The great mystery in the ongoing publicity being given to the Holy Mother of all religious conspiracy theories - did Jesus marry Mary Magdalen, have a bunch of kids with her, and then come and settle in the Home Counties? (er, No, No and No) - is not whether the Roman Catholic church has covered up the truth of this matter over two millennia. It's more why anybody can bear to read several hundred pages of prose resembling the above. Agatha Christie, thou should'st be living at this hour.
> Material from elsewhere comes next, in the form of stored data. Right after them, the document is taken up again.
Calculated properties

Tl2PdCl6 [#225] was studied in DFT-PBEsol, where its formation energy equals -0.78 eV per atom.
BiSr4Te2Br [#139] was studied in DFT-PBEsol, where its bulk modulus equals 31 GPa.
AlGaTi2 [#225] was studied in hybrid DFT (HSE06), where its density of states within about 0.2 eV of the Fermi level equals 0.671 states/eV per atom and its mean Fermi velocity equals 4.476 10⁵ m/s.
Ca5Cd [P4/mmm] was studied in DFT (r2SCAN), where its density of states within about 0.4 eV of the Fermi level equals 0.925 states/eV per atom and its highest zone-centre vibration of the computed cell equals 171.2 cm⁻¹.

rev-vdW-DF2 run on Bi2PTe3IBr2 (Cm) finished: formation energy per atom = -0.3 eV per atom
DFT-r2SCAN run on CdZnSi2As4 (I-4) finished: magnetization M = 0.0 Bohr magnetons per atom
[r2SCAN+U] FeCrF6 (R-3): electric field gradient (EFG) Vzz at iron nuclei = -0.64 ×10²¹ V/m², EFG asymmetry (Fe) = 0.00, electric field gradient (EFG) Vzz at chromium nuclei = -0.179 ×10²¹ V/m², EFG asymmetry (Cr) = 0.00, magnitude of e²qQ/h at the Cr site = 0.651 MHz, maximum chromium nuclear quadrupole resonance (NQR) frequency = 0.325 MHz
[r²SCAN] CaCuGeO₄·H₂O (No. 14): second-order elastic constant C46 = 2.4 GPa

Simulation summary

Q: What does DFT-PBEsol give for a 4-atom Rh cluster on monolayer h-BN (unreacted with the surface) (remark: the same calculation in r2SCAN+rVV10 missed its lab check)?
A: The energy of the heaped or upright form less the flat-lying form is -1.38 eV.

Task: estimate the rev-vdW-DF2 result for Ta_3 on unpassivated Si(100) p(2×2) (buckled-dimer reconstruction) (unreacted adsorbed state) (remark: the same calculation in r2SCAN+rVV10 missed its lab check; an atom lies within the surface; rests on an intact structure that is metastable against reacting with the surface; the flat form isn't level).
Answer: energy of the heaped or upright form less the flat-lying form 1.47 eV

Task: estimate the r2SCAN+rVV10 result for a 6-atom Re cluster on monolayer WSe2 (unreacted with the surface) (remark: this method missed its lab check).
Answer: energy of the heaped or upright form less the flat-lying form -3.25 eV

Q: What does DFT-PBEsol give for silver cluster (n = 3) on a bare WC(0001) substrate with an tungsten-terminated surface (unreacted adsorbed state) (remark: the same calculation in r2SCAN+rVV10 missed its lab check)?
A: The energy of the heaped or upright form less the flat-lying form is 1.05 eV.

Task: estimate the RPA@PBEsol//r2SCAN+rVV10 result for Ag_4 cluster on 1L-WS2 (unreacted adsorbed state) (remark: not checked against measurements; its convergence wasn't tested).
Answer: energy of the heaped or upright form less the flat-lying form -0.14 eV

Task: estimate the RPBE result for a 6-atom Cu cluster on bare TiN(100) (unreacted with the surface) (remark: the same calculation in r2SCAN+rVV10 missed its lab check; the flat form isn't level).
Answer: energy of the heaped or upright form less the flat-lying form -0.51 eV

Q: What does r2SCAN+rVV10 give for Ru cluster with 6 atoms on Rh(111) (unreacted adsorbed state) (remark: this method missed its lab check; the slab's magnetism may be an artefact; its magnetic state differs between methods)?
A: The energy of the heaped or upright form less the flat-lying form is 0.66 eV.

Q: What does HSE06+D3(BJ)//r2SCAN+rVV10 give for a 4-atom In cluster on hydroxylated α-Al2O3(0001), with 15.3 bridging OH per nm² (unreacted with the surface) (remark: the same calculation in r2SCAN+rVV10 missed its lab check)?
A: The energy of the heaped or upright form less the flat-lying form is 0.47 eV.

Q: What does r2SCAN+rVV10 give for Cu cluster with 4 atoms on Ru(0001) (unreacted adsorbed state) (remark: this method missed its lab check; the program warned about an electronic state)?
A: The energy of the heaped or upright form less the flat-lying form is 1.08 eV.

Task: estimate the RPBE result for Al_5 on clean ZrN(100) (unreacted adsorbed state) (remark: the same calculation in r2SCAN+rVV10 missed its lab check; the program warned about an electronic state).
Answer: energy of the heaped or upright form less the flat-lying form 0.21 eV

Task: estimate the r2SCAN+rVV10 result for Ag cluster with 4 atoms on Cu(100) (unreacted adsorbed state) (remark: this method missed its lab check).
Answer: energy of the heaped or upright form less the flat-lying form 0.98 eV

Q: What does r2SCAN+rVV10 give for Pt_2 cluster on 1L-MoS2 (unreacted adsorbed state) (remark: this method missed its lab check)?
A: The energy of the heaped or upright form less the flat-lying form is 0.69 eV.

Task: estimate the DFT-PBEsol result for Rh cluster with 4 atoms on Mo(110) (unreacted adsorbed state) (remark: the same calculation in r2SCAN+rVV10 missed its lab check).
Answer: energy of the heaped or upright form less the flat-lying form 2.82 eV

Task: estimate the RPBE result for Ag_2 on clean TiC(100) (unreacted adsorbed state) (remark: the same calculation in r2SCAN+rVV10 missed its lab check).
Answer: energy of the heaped or upright form less the flat-lying form 0.04 eV

Task: estimate the r2SCAN+rVV10 result for Mn_5 on clean GaN(10-10) (unreacted adsorbed state) (remark: this method missed its lab check).
Answer: energy of the heaped or upright form less the flat-lying form 1.38 eV

Q: What does HSE06+D3(BJ)//r2SCAN+rVV10 give for Mo_4/SiO2(101) (α-cristobalite, 4.9 Si-CH3 nm⁻²) (unreacted adsorbed state) (remark: the same calculation in r2SCAN+rVV10 missed its lab check)?
A: The energy of the heaped or upright form less the flat-lying form is -0.39 eV.

Task: estimate the DFT-PBEsol result for Ag cluster with 5 atoms on Al(111) (unreacted adsorbed state) (remark: the same calculation in r2SCAN+rVV10 missed its lab check).
Answer: energy of the heaped or upright form less the flat-lying form 0.58 eV

Task: estimate the r2SCAN+rVV10 result for a 4-atom Cu nanocluster on W(110) with O occupying threefold hollows in a (2×1) superstructure at 50% of a monolayer (unreacted adsorbed state) (remark: this method missed its lab check; a larger cell may hold a lower, longer shape).
Answer: energy of the heaped or upright form less the flat-lying form 0.51 eV

Task: estimate the HSE06+D3(BJ)//r2SCAN+rVV10 result for Ti_4 on clean AlN(10-10) (unreacted adsorbed state) (remark: the same calculation in r2SCAN+rVV10 missed its lab check; the program warned about an electronic state; the flat form isn't level).
Answer: energy of the heaped or upright form less the flat-lying form 2.00 eV

Task: estimate the rev-vdW-DF2 result for an adsorbed ruthenium cluster of 6 atoms on clean α-MoO3(010) (unreacted adsorbed state) (remark: the same calculation in r2SCAN+rVV10 missed its lab check).
Answer: energy of the heaped or upright form less the flat-lying form -0.73 eV

Task: estimate the DFT-PBEsol result for a 4-atom In cluster on bare θ-TaN(0001), ending in Ta (unreacted with the surface) (remark: the same calculation in r2SCAN+rVV10 missed its lab check; a larger cell may hold a lower, longer shape).
Answer: energy of the heaped or upright form less the flat-lying form 1.44 eV

Q: What does RPBE give for a 4-atom Cu cluster on bare RuAl(110) (unreacted with the surface) (remark: the same calculation in r2SCAN+rVV10 missed its lab check)?
A: The energy of the heaped or upright form less the flat-lying form is 0.81 eV.

Task: estimate the DFT-PBEsol result for graphene-supported Pd_4 cluster (unreacted adsorbed state) (remark: the same calculation in r2SCAN+rVV10 missed its lab check).
Answer: energy of the heaped or upright form less the flat-lying form -0.68 eV

Task: estimate the DFT-PBEsol result for Ag_3/ZnO(10-10) (wurtzite, bare surface) (unreacted adsorbed state) (remark: the same calculation in r2SCAN+rVV10 missed its lab check).
Answer: energy of the heaped or upright form less the flat-lying form 0.26 eV

Task: estimate the DFT-PBEsol result for a cluster of 5 Rh atoms on the clean β-Mo2N(001) surface (unreacted adsorbed state) (remark: the same calculation in r2SCAN+rVV10 missed its lab check).
Answer: energy of the heaped or upright form less the flat-lying form 0.95 eV

Task: estimate the RPBE result for Mo cluster with 6 atoms on Ag(111) (unreacted adsorbed state) (remark: the same calculation in r2SCAN+rVV10 missed its lab check; rests on an intact structure that is metastable against reacting with the surface).
Answer: energy of the heaped or upright form less the flat-lying form -0.24 eV

Task: estimate the DFT-PBEsol result for Mo cluster with 5 atoms on Pt(111) (unreacted adsorbed state) (remark: the same calculation in r2SCAN+rVV10 missed its lab check; rests on an intact structure that is metastable against reacting with the surface).
Answer: energy of the heaped or upright form less the flat-lying form 0.63 eV

Task: estimate the r2SCAN+rVV10 result for Mo_4 cluster on 1L-MoSe2 (unreacted adsorbed state) (remark: this method missed its lab check; rests on an intact structure that is metastable against reacting with the surface).
Answer: energy of the heaped or upright form less the flat-lying form -0.48 eV

Task: estimate the r2SCAN+rVV10 result for Cu_6 cluster on β-Si3N4(10-10) with 4.5 NH2 and 4.5 NH groups per nm² (unreacted adsorbed state) (remark: this method missed its lab check; may include a change of the surface itself).
Answer: energy of the heaped or upright form less the flat-lying form -0.33 eV

Q: What does r2SCAN+rVV10 give for a 5-atom Ir cluster on bare rutile TiO2(110) (unreacted with the surface) (remark: this method missed its lab check; depends on the slab's thickness)?
A: The energy of the heaped or upright form less the flat-lying form is -1.16 eV.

I have no idea how the plagiarism suit, now under way in London, against Dan Brown, author of The Da Vinci Code, will turn out. I rather hope it fails, since its success would reorient the definition of intellectual copyright in an alarmingly naive way. Richard Leigh and Michael Baigent, authors of The Holy Blood and the Holy Grail, on which vital work Brown has drawn with what he regards as due acknowledgement, are motivated, I am quite sure, only by the wish to see their own diligent researches accorded due protection, and not at all by the prospect of getting a light dusting from the avalanche of cash that Brown has been showered with since his novel became required reading throughout the whole of Christendom. However that may be, at least their book was honest-to-goodness, eminently readable airport pap, if you took it the right way. Dan Brown's effort thinks it's a literary novel - greying whiskers and all.